THE TASK:
Under this line are the records; write out word for word the part that begins at the line containing "S -5.909 0.903 6.625" and ends at the line containing "S -5.988 1.135 15.311", and no more.

Stored data:
▼▼▼
Relaxed structures: MgBe2S3

In MgBe2S3, one S atom in 18 (next to 2 Be) was replaced by Se, Te or I. All runs used one cell of 36 atoms, in which the atoms and the lattice relaxed.

MgBe2S3 (Cc), relaxed in r2SCAN (VASP):
{"group": "Cc", "cell": {"a": 6.265, "b": 10.975, "c": 6.206, "beta": 108.35}, "sites": [["Be", "4a", 0.0046, 0.2569, 0.5073], ["Be", "4a", 0.4975, 0.0832, 0.5064], ["Mg", "4a", 0.0002, 0.0883, 0.0005], ["S", "4a", 0.0935, 0.4196, 0.3702], ["S", "4a", 0.1418, 0.2696, 0.8735], ["S", "4a", 0.1461, 0.1019, 0.4057]]}

MgBe2S3 (Cc), relaxed in PBEsol (VASP):
{"group": "Cc", "cell": {"a": 6.231, "b": 10.939, "c": 6.16, "beta": 108.21}, "sites": [["Be", "4a", 0.0043, 0.2574, 0.5079], ["Be", "4a", 0.4978, 0.083, 0.5068], ["Mg", "4a", 0.4999, 0.4114, 0.4988], ["S", "4a", 0.0911, 0.4199, 0.3697], ["S", "4a", 0.1434, 0.2711, 0.8734], ["S", "4a", 0.1472, 0.1032, 0.407]]}

MgBe2S3 (Cc), relaxed in MS1 (VASP):
{"group": "Cc", "cell": {"a": 6.266, "b": 10.976, "c": 6.208, "beta": 108.32}, "sites": [["Be", "4a", 0.0047, 0.257, 0.5071], ["Be", "4a", 0.4974, 0.0832, 0.5064], ["Mg", "4a", 0.0003, 0.0882, 0.0008], ["S", "4a", 0.0929, 0.4196, 0.37], ["S", "4a", 0.1417, 0.2698, 0.8733], ["S", "4a", 0.1466, 0.1023, 0.4061]]}

Se substituting for S (next to 2 Be) in MgBe2S3 (Cc), 1 in 18, relaxed in r2SCAN (VASP):
36
Lattice="1.1985 -5.5058 5.8977 1.1823 5.5058 5.9011 -8.243 0.0138 5.9044" pbc="T T T"
Mg -0.983 -0.972 2.96
S -2.082 1.131 3.489
Be -1.914 -2.887 5.832
Be -5.143 -0.887 5.846
Mg 1.191 -4.551 5.89
Mg -1.904 1.055 5.875
Be 1.174 2.673 5.861
Se -3.041 -1.1 6.467
S 0.078 4.372 6.469
S 0.081 -2.55 6.635
S -5.964 0.907 6.677
S 0.372 0.878 6.66
S -3.108 2.982 6.653
Be -2.898 -4.58 8.811
Be -6.091 -2.663 8.813
Be 0.205 -2.678 8.793
Be -6.058 0.93 8.823
Be 0.247 0.909 8.802
Be -2.959 2.835 8.813
Mg -2.928 -0.945 8.943
S -4.053 1.147 9.429
S -4.072 -2.967 9.604
S -6.92 -0.875 9.616
S -0.609 -0.89 9.623
S -0.925 2.52 9.58
S -7.223 2.551 9.602
S -3.797 4.633 9.604
Be -3.929 -2.823 11.759
Be -7.011 -0.909 11.756
Be -0.729 -0.92 11.77
Mg -3.908 1.005 11.816
S -5.001 -1.103 12.345
S -1.599 0.873 12.56
S -5.071 2.986 12.552
Mg -4.895 -0.963 14.734
S -5.989 1.13 15.306

Se substituting for S (next to 2 Be) in MgBe2S3 (Cc), 1 in 18, relaxed in PBEsol (VASP):
36
Lattice="1.2025 -5.4883 5.8595 1.1844 5.4882 5.8631 -8.1897 0.0154 5.8513" pbc="T T T"
Mg -0.976 -0.972 2.953
S -2.072 1.142 3.454
Be -1.888 -2.884 5.784
Be -5.108 -0.878 5.795
Mg -1.88 1.06 5.841
Be 1.178 2.659 5.82
Mg 1.192 -4.537 5.862
Se -3.017 -1.109 6.412
S 0.081 4.341 6.422
S 0.084 -2.526 6.589
S -5.909 0.903 6.625
S 0.397 0.869 6.619
S -3.094 2.989 6.604
Be -2.87 -4.566 8.743
Be 0.221 -2.664 8.729
Be -6.041 -2.648 8.739
Be 0.259 0.902 8.74
Be -2.927 2.832 8.746
Be -6.014 0.926 8.752
Mg -2.899 -0.942 8.893
S -4.024 1.16 9.352
S -4.045 -2.972 9.531
S -6.855 -0.867 9.542
S -7.181 2.528 9.526
S -0.916 2.494 9.513
S -3.749 4.623 9.536
S -0.574 -0.885 9.559
Be -3.886 -2.818 11.669
Be -6.954 -0.904 11.662
Be -0.707 -0.917 11.686
Mg -3.868 1.01 11.741
S -4.957 -1.111 12.244
S -1.556 0.867 12.475
S -5.035 2.996 12.46
Mg -4.847 -0.962 14.635
S -5.937 1.142 15.186

Se substituting for S (next to 2 Be) in MgBe2S3 (Cc), 1 in 18, relaxed in MS1 (VASP):
36
Lattice="1.1998 -5.5066 5.9013 1.1842 5.5068 5.9047 -8.2429 0.0134 5.9058" pbc="T T T"
Mg -0.982 -0.971 2.961
S -2.084 1.136 3.488
Be -1.914 -2.891 5.835
Be -5.144 -0.888 5.848
Mg 1.193 -4.551 5.893
Mg -1.902 1.054 5.876
Be 1.174 2.672 5.866
Se -3.044 -1.107 6.467
S 0.078 4.369 6.471
S 0.081 -2.547 6.64
S -5.96 0.906 6.68
S 0.376 0.878 6.666
S -3.106 2.984 6.657
Be -2.896 -4.581 8.815
Be -6.092 -2.662 8.816
Be 0.205 -2.677 8.798
Be -6.056 0.93 8.826
Be 0.25 0.909 8.807
Be -2.958 2.837 8.819
Mg -2.925 -0.945 8.946
S -4.053 1.151 9.43
S -4.07 -2.969 9.61
S -6.915 -0.875 9.622
S -0.603 -0.889 9.63
S -7.221 2.548 9.607
S -0.922 2.518 9.587
S -3.792 4.634 9.61
Be -3.928 -2.825 11.766
Be -7.01 -0.909 11.761
Be -0.725 -0.921 11.777
Mg -3.905 1.003 11.819
S -5.002 -1.109 12.35
S -1.593 0.873 12.568
S -5.069 2.989 12.558
Mg -4.892 -0.962 14.74
S -5.988 1.135 15.311

Te substituting for S (next to 2 Be) in MgBe2S3 (Cc), 1 in 18, relaxed in r2SCAN (VASP):
36
Lattice="1.2243 -5.5398 5.9149 1.1798 5.5358 5.9203 -8.2923 0.036 5.9164" pbc="T T T"
Mg -0.998 -0.982 2.993
S -2.098 1.152 3.458
Be -1.845 -2.989 5.803
Be -5.276 -0.848 5.832
Mg -1.81 1.221 5.835
Mg 1.203 -4.61 5.901
Be 1.185 2.68 5.887
Te -3.021 -1.06 6.505
S 0.066 4.374 6.51
S 0.135 -2.588 6.633
S -6.04 0.944 6.705
S 0.419 0.868 6.671
S -3.149 3.018 6.675
Be -2.906 -4.596 8.829
Be -6.129 -2.66 8.84
Be 0.221 -2.697 8.79
Be 0.261 0.897 8.81
Be -2.996 2.856 8.839
Be -6.108 0.955 8.857
Mg -2.936 -0.916 9.148
S -4.103 1.19 9.488
S -4.097 -2.986 9.643
S -6.963 -0.865 9.636
S -0.925 2.501 9.577
S -7.278 2.585 9.627
S -3.858 4.675 9.604
S -0.574 -0.908 9.665
Be -3.958 -2.837 11.794
Be -7.026 -0.906 11.768
Be -0.715 -0.934 11.817
Mg -3.928 1.062 11.877
S -5.008 -1.084 12.357
S -1.594 0.857 12.583
S -5.133 3.031 12.592
Mg -4.933 -0.958 14.751
S -6.02 1.145 15.342

Te substituting for S (next to 2 Be) in MgBe2S3 (Cc), 1 in 18, relaxed in PBEsol (VASP):
36
Lattice="1.2301 -5.5218 5.8724 1.1797 5.5158 5.8771 -8.2357 0.0402 5.8581" pbc="T T T"
Mg -0.995 -0.981 2.993
S -2.09 1.162 3.42
Be -1.816 -2.984 5.752
Be -5.235 -0.835 5.776
Mg -1.78 1.231 5.796
Mg 1.204 -4.601 5.869
Te -2.991 -1.064 6.448
S 0.065 4.335 6.463
S 0.141 -2.566 6.581
S -5.984 0.943 6.648
S 0.447 0.854 6.623
S -3.138 3.024 6.619
Be 0.238 -2.684 8.719
Be 0.273 0.886 8.741
Be -2.875 -4.58 8.752
Be -6.075 -2.641 8.757
Be -6.063 0.952 8.778
Be -2.964 2.853 8.766
Mg -2.909 -0.908 9.096
S -4.076 1.204 9.404
S -0.92 2.47 9.501
S -7.236 2.563 9.543
S -3.808 4.665 9.528
S -4.067 -2.991 9.556
S -6.897 -0.857 9.551
S -0.54 -0.905 9.591
Be -3.913 -2.831 11.692
Be -6.963 -0.9 11.663
Be -0.692 -0.935 11.723
Be -7.049 2.703 11.698
Mg -3.884 1.073 11.794
S -4.957 -1.088 12.24
S -1.549 0.849 12.486
S -5.095 3.045 12.488
Mg -4.881 -0.957 14.636
S -5.966 1.157 15.208

Te substituting for S (next to 2 Be) in MgBe2S3 (Cc), 1 in 18, relaxed in MS1 (VASP):
36
Lattice="1.2242 -5.5399 5.9188 1.1822 5.5364 5.9241 -8.2919 0.034 5.9186" pbc="T T T"
Mg -0.996 -0.98 2.993
S -2.099 1.157 3.46
Be -1.848 -2.992 5.807
Be -5.277 -0.851 5.836
Mg -1.813 1.213 5.838
Mg 1.204 -4.606 5.904
Be 1.184 2.679 5.892
Te -3.028 -1.072 6.505
S 0.067 4.372 6.512
S 0.132 -2.583 6.64
S -6.035 0.942 6.709
S 0.419 0.869 6.677
S -3.145 3.019 6.68
Be -2.903 -4.597 8.834
Be -6.13 -2.659 8.843
Be 0.22 -2.694 8.797
Be 0.263 0.898 8.815
Be -2.995 2.857 8.845
Be -6.105 0.953 8.86
Mg -2.934 -0.919 9.149
S -4.102 1.192 9.489
S -4.096 -2.99 9.65
S -6.958 -0.866 9.643
S -0.92 2.499 9.586
S -7.275 2.581 9.632
S -3.85 4.675 9.612
S -0.57 -0.906 9.672
Be -3.958 -2.84 11.801
Be -7.026 -0.907 11.774
Be -0.712 -0.935 11.825
Mg -3.924 1.058 11.88
S -5.011 -1.091 12.363
S -1.587 0.856 12.592
S -5.132 3.032 12.597
Mg -4.928 -0.958 14.759
S -6.02 1.15 15.348

I substituting for S (next to 2 Be) in MgBe2S3 (Cc), 1 in 18, relaxed in r2SCAN (VASP):
36
Lattice="1.2575 -5.5452 5.9028 1.1962 5.5396 5.9096 -8.25 0.0498 5.8613" pbc="T T T"
Mg -0.954 -0.985 2.954
S -2.088 1.124 3.45
Be -1.712 -3.102 5.75
Be -5.399 -0.807 5.728
Mg -1.712 1.345 5.784
Mg 1.235 -4.626 5.873
I -2.978 -1.019 6.513
S 0.077 4.374 6.477
S 0.162 -2.598 6.616
S 0.449 0.865 6.66
S -5.998 0.966 6.651
S -3.131 3.035 6.652
Be -2.858 -4.598 8.787
Be -6.07 -2.661 8.774
Be 0.273 -2.717 8.772
Be 0.314 0.9 8.801
Be -6.064 0.964 8.804
Be -2.951 2.867 8.811
Mg -2.896 -0.905 9.266
S -4.056 1.197 9.435
S -4.041 -2.988 9.567
S -6.894 -0.863 9.571
S -0.526 -0.915 9.615
S -0.874 2.521 9.575
S -7.228 2.586 9.557
S -3.799 4.682 9.577
Be -3.89 -2.815 11.727
Be -6.955 -0.899 11.697
Be -7.045 2.741 11.714
Be -0.665 -0.923 11.77
Mg -3.893 1.054 11.838
S -4.954 -1.088 12.303
S -1.551 0.876 12.542
S -5.064 3.055 12.516
Mg -4.854 -0.947 14.7
S -5.938 1.161 15.259

I substituting for S (next to 2 Be) in MgBe2S3 (Cc), 1 in 18, relaxed in PBEsol (VASP):
36
Lattice="1.2614 -5.5267 5.8603 1.1984 5.5212 5.8674 -8.1895 0.0514 5.8024" pbc="T T T"
Mg -0.942 -0.986 2.943
S -2.078 1.128 3.405
Be -1.704 -3.068 5.707
Be -5.318 -0.799 5.685
Mg -1.667 1.373 5.732
Mg 1.233 -4.616 5.843
S 0.075 4.337 6.423
I -2.946 -1.018 6.465
S 0.167 -2.573 6.564
S 0.48 0.853 6.616
S -5.937 0.963 6.594
S -3.118 3.041 6.593
Be -2.828 -4.588 8.706
Be 0.288 -2.705 8.699
Be -6.013 -2.648 8.692
Be 0.321 0.894 8.735
Be -6.013 0.958 8.723
Be -2.911 2.861 8.735
Mg -2.875 -0.903 9.246
S -4.026 1.21 9.348
S -4.013 -3.001 9.478
S -6.82 -0.858 9.488
S -0.494 -0.913 9.536
S -0.868 2.498 9.495
S -7.18 2.56 9.473
S -3.741 4.666 9.498
Be -3.843 -2.813 11.622
Be -6.89 -0.895 11.595
Be -6.98 2.725 11.61
Be -0.647 -0.918 11.67
Mg -3.855 1.061 11.756
S -4.902 -1.097 12.19
S -1.511 0.871 12.442
S -5.02 3.066 12.415
Mg -4.799 -0.948 14.591
S -5.882 1.17 15.128

I substituting for S (next to 2 Be) in MgBe2S3 (Cc), 1 in 18, relaxed in MS1 (VASP):
36
Lattice="1.2552 -5.5446 5.9037 1.1979 5.5391 5.9097 -8.2536 0.0464 5.863" pbc="T T T"
Mg -0.955 -0.985 2.955
S -2.089 1.13 3.451
Be -5.403 -0.808 5.73
Be -1.717 -3.098 5.757
Mg -1.722 1.331 5.79
Mg 1.235 -4.627 5.87
Be 1.201 2.69 5.851
I -2.99 -1.038 6.512
S 0.076 4.37 6.476
S 0.161 -2.595 6.619
S 0.447 0.865 6.661
S -5.996 0.965 6.653
S -3.131 3.037 6.654
Be -2.86 -4.6 8.787
Be -6.075 -2.662 8.77
Be 0.271 -2.714 8.775
Be 0.313 0.901 8.801
Be -6.064 0.961 8.803
Be -2.953 2.868 8.813
Mg -2.896 -0.908 9.27
S -4.059 1.199 9.432
S -4.046 -2.994 9.569
S -6.893 -0.865 9.574
S -0.523 -0.914 9.616
S -0.873 2.516 9.58
S -7.23 2.579 9.558
S -3.792 4.681 9.58
Be -3.895 -2.815 11.73
Be -6.96 -0.902 11.7
Be -0.666 -0.924 11.77
Mg -3.892 1.047 11.839
S -4.963 -1.095 12.307
S -1.544 0.873 12.545
S -5.07 3.054 12.513
Mg -4.855 -0.946 14.707
S -5.946 1.166 15.257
▲▲▲
RESPONSE BOX:
S -5.909 0.903 6.625
S 0.397 0.869 6.619
S -3.094 2.989 6.604
Be -2.87 -4.566 8.743
Be 0.221 -2.664 8.729
Be -6.041 -2.648 8.739
Be 0.259 0.902 8.74
Be -2.927 2.832 8.746
Be -6.014 0.926 8.752
Mg -2.899 -0.942 8.893
S -4.024 1.16 9.352
S -4.045 -2.972 9.531
S -6.855 -0.867 9.542
S -7.181 2.528 9.526
S -0.916 2.494 9.513
S -3.749 4.623 9.536
S -0.574 -0.885 9.559
Be -3.886 -2.818 11.669
Be -6.954 -0.904 11.662
Be -0.707 -0.917 11.686
Mg -3.868 1.01 11.741
S -4.957 -1.111 12.244
S -1.556 0.867 12.475
S -5.035 2.996 12.46
Mg -4.847 -0.962 14.635
S -5.937 1.142 15.186

Se substituting for S (next to 2 Be) in MgBe2S3 (Cc), 1 in 18, relaxed in MS1 (VASP):
36
Lattice="1.1998 -5.5066 5.9013 1.1842 5.5068 5.9047 -8.2429 0.0134 5.9058" pbc="T T T"
Mg -0.982 -0.971 2.961
S -2.084 1.136 3.488
Be -1.914 -2.891 5.835
Be -5.144 -0.888 5.848
Mg 1.193 -4.551 5.893
Mg -1.902 1.054 5.876
Be 1.174 2.672 5.866
Se -3.044 -1.107 6.467
S 0.078 4.369 6.471
S 0.081 -2.547 6.64
S -5.96 0.906 6.68
S 0.376 0.878 6.666
S -3.106 2.984 6.657
Be -2.896 -4.581 8.815
Be -6.092 -2.662 8.816
Be 0.205 -2.677 8.798
Be -6.056 0.93 8.826
Be 0.25 0.909 8.807
Be -2.958 2.837 8.819
Mg -2.925 -0.945 8.946
S -4.053 1.151 9.43
S -4.07 -2.969 9.61
S -6.915 -0.875 9.622
S -0.603 -0.889 9.63
S -7.221 2.548 9.607
S -0.922 2.518 9.587
S -3.792 4.634 9.61
Be -3.928 -2.825 11.766
Be -7.01 -0.909 11.761
Be -0.725 -0.921 11.777
Mg -3.905 1.003 11.819
S -5.002 -1.109 12.35
S -1.593 0.873 12.568
S -5.069 2.989 12.558
Mg -4.892 -0.962 14.74
S -5.988 1.135 15.311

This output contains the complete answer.